Quoted passage Start Marker
FEA- Introduction

Hello Everyone,

before start 'FEA Introduction', we will discuss Engineering problem-solving method. generally, three classical engineering problem-solving methods.

1) Analytical 2) Numerical 3) Experimental

Different Numerical Methods

• Finite Element Method(FEA):- The Finite Element Method is a popular numerical technique used to determine the approximated solution for a partial differential equation (PDE). Applications- Static & Dynamic Structural, Fatigue, Thermal, Buckling analysis
• Boundary Element Method(BEM):- Powerful and efficient technique to solve acoustics or NVH problems. just like FEA, it also requires node & elements, but it only considers the outer boundary of the domain. so when the problem is of a VOLUME, only the outer surfaces are considered. if the domain is of an AREA, then only the outer periphery is considered.
• Finite Volume Method (FVM):- FVM Method representing and evaluating partial differential equations as algebraic equations method is used in many computational fluid dynamic packages. Applications- CFD (Computational Fluid Dynamics) and Computational Electromagnetics.
• Finite Difference Method(FDM):- Its uses Taylor's Series to convert a differential equation to an algebraic equation. in the conversion process, higher order terms neglected. it is used in combination with BEM or FVM to solve Thermal and CFD coupled problems

Whats is FEA????

The Finite Element Analysis (FEA) is the simulation of any given physical phenomenon using the numerical technique called Finite Element Method (FEM). Engineers use it to reduce the number of physical prototypes and experiments and optimize components in their design phase to develop better products, faster.
Quoted passage End Marker
→ Work task
Answer these questions from the FEA introduction above.
1. What are the three classical engineering problem-solving methods?
2. Which numerical method considers only the outer boundary of the domain?
3. What does the Finite Difference Method use to convert a differential equation to an algebraic equation?
Exercise data Start Marker
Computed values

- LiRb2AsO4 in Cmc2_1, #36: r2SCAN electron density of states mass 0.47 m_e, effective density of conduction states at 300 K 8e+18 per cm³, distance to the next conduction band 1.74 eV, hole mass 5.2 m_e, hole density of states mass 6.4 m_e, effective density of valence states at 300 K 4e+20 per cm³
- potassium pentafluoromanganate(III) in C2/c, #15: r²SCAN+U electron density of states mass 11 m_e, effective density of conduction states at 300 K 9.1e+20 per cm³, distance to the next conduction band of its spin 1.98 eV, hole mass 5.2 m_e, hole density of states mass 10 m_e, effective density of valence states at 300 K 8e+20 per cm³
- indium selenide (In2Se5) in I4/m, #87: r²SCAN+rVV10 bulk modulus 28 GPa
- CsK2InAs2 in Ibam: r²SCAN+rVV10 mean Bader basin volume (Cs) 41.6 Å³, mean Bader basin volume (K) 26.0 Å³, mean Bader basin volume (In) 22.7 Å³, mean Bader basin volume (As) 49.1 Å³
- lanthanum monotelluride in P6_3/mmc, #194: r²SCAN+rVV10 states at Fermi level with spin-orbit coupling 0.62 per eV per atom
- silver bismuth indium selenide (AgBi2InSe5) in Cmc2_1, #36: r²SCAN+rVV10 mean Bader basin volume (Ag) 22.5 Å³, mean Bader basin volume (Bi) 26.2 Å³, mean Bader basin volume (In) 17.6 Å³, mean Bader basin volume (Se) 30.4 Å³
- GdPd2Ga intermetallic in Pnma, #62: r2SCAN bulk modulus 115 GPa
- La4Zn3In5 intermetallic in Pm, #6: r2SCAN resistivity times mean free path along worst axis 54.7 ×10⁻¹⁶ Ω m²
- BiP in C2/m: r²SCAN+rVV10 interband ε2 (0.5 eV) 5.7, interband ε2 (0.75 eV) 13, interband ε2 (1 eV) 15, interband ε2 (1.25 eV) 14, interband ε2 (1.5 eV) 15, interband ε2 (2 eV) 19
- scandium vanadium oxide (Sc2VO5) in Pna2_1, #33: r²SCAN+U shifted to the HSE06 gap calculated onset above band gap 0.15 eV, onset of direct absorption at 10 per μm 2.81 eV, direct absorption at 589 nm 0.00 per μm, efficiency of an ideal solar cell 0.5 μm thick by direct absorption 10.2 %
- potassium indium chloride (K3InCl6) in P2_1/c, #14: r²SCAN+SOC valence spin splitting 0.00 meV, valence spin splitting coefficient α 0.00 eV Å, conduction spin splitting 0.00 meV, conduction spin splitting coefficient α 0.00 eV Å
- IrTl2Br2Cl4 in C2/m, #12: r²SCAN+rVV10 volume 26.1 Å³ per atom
Exercise data End Marker
Exercise data Start Marker
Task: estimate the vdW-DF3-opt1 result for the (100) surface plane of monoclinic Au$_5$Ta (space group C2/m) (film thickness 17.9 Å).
Exercise data End Marker
Exercise data Start Marker
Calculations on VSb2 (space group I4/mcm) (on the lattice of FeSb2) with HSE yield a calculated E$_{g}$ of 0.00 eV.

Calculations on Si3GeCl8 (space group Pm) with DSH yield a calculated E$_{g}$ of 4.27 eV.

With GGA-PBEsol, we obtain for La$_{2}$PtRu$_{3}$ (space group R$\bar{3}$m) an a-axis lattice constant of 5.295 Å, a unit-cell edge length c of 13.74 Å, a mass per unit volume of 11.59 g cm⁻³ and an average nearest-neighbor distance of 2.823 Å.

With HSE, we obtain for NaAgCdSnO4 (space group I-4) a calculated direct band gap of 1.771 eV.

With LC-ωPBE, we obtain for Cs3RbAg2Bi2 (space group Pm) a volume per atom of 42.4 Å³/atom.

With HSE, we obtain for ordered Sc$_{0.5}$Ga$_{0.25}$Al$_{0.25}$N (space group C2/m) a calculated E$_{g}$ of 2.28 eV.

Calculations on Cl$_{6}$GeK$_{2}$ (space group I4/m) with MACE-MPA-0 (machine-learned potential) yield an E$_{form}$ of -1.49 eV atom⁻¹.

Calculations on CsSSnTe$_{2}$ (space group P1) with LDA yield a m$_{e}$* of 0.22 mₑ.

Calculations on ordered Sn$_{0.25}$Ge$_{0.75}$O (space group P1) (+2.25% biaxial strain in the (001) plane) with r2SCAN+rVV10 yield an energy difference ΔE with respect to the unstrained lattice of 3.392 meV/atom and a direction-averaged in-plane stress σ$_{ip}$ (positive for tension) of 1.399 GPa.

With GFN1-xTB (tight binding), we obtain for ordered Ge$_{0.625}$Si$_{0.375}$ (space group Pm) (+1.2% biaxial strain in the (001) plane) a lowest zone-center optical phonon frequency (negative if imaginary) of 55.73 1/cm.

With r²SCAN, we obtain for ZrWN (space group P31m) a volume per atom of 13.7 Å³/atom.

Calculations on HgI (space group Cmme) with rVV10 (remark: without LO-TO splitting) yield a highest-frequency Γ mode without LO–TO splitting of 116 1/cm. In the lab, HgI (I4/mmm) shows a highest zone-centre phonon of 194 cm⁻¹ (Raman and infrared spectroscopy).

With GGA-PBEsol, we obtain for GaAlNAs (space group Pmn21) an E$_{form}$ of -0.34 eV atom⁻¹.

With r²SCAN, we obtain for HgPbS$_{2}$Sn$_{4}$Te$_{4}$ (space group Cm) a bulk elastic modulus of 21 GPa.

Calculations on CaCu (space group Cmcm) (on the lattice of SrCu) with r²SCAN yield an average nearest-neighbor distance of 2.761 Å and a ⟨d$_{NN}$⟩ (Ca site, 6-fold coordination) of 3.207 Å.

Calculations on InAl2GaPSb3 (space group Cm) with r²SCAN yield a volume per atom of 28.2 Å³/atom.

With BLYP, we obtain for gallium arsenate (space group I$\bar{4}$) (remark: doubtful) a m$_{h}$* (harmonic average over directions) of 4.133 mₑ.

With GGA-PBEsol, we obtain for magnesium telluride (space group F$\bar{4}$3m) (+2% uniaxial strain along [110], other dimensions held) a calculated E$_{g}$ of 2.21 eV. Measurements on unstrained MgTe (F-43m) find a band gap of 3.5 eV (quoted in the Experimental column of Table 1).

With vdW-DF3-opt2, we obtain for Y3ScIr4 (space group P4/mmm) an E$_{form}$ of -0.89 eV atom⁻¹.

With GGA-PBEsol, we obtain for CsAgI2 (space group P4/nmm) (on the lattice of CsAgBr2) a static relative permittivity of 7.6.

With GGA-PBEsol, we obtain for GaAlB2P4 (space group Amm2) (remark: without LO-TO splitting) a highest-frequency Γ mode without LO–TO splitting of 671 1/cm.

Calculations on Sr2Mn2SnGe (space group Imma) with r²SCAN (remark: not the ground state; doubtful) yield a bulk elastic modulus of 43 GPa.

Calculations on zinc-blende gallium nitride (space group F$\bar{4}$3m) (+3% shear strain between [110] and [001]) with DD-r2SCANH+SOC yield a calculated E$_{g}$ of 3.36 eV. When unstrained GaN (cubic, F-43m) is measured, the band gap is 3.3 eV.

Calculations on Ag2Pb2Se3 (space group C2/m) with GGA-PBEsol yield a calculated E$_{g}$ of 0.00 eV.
Exercise data End Marker
→ Solution
1. Analytical, numerical and experimental.
2. The Boundary Element Method (BEM).
3. Taylor's Series.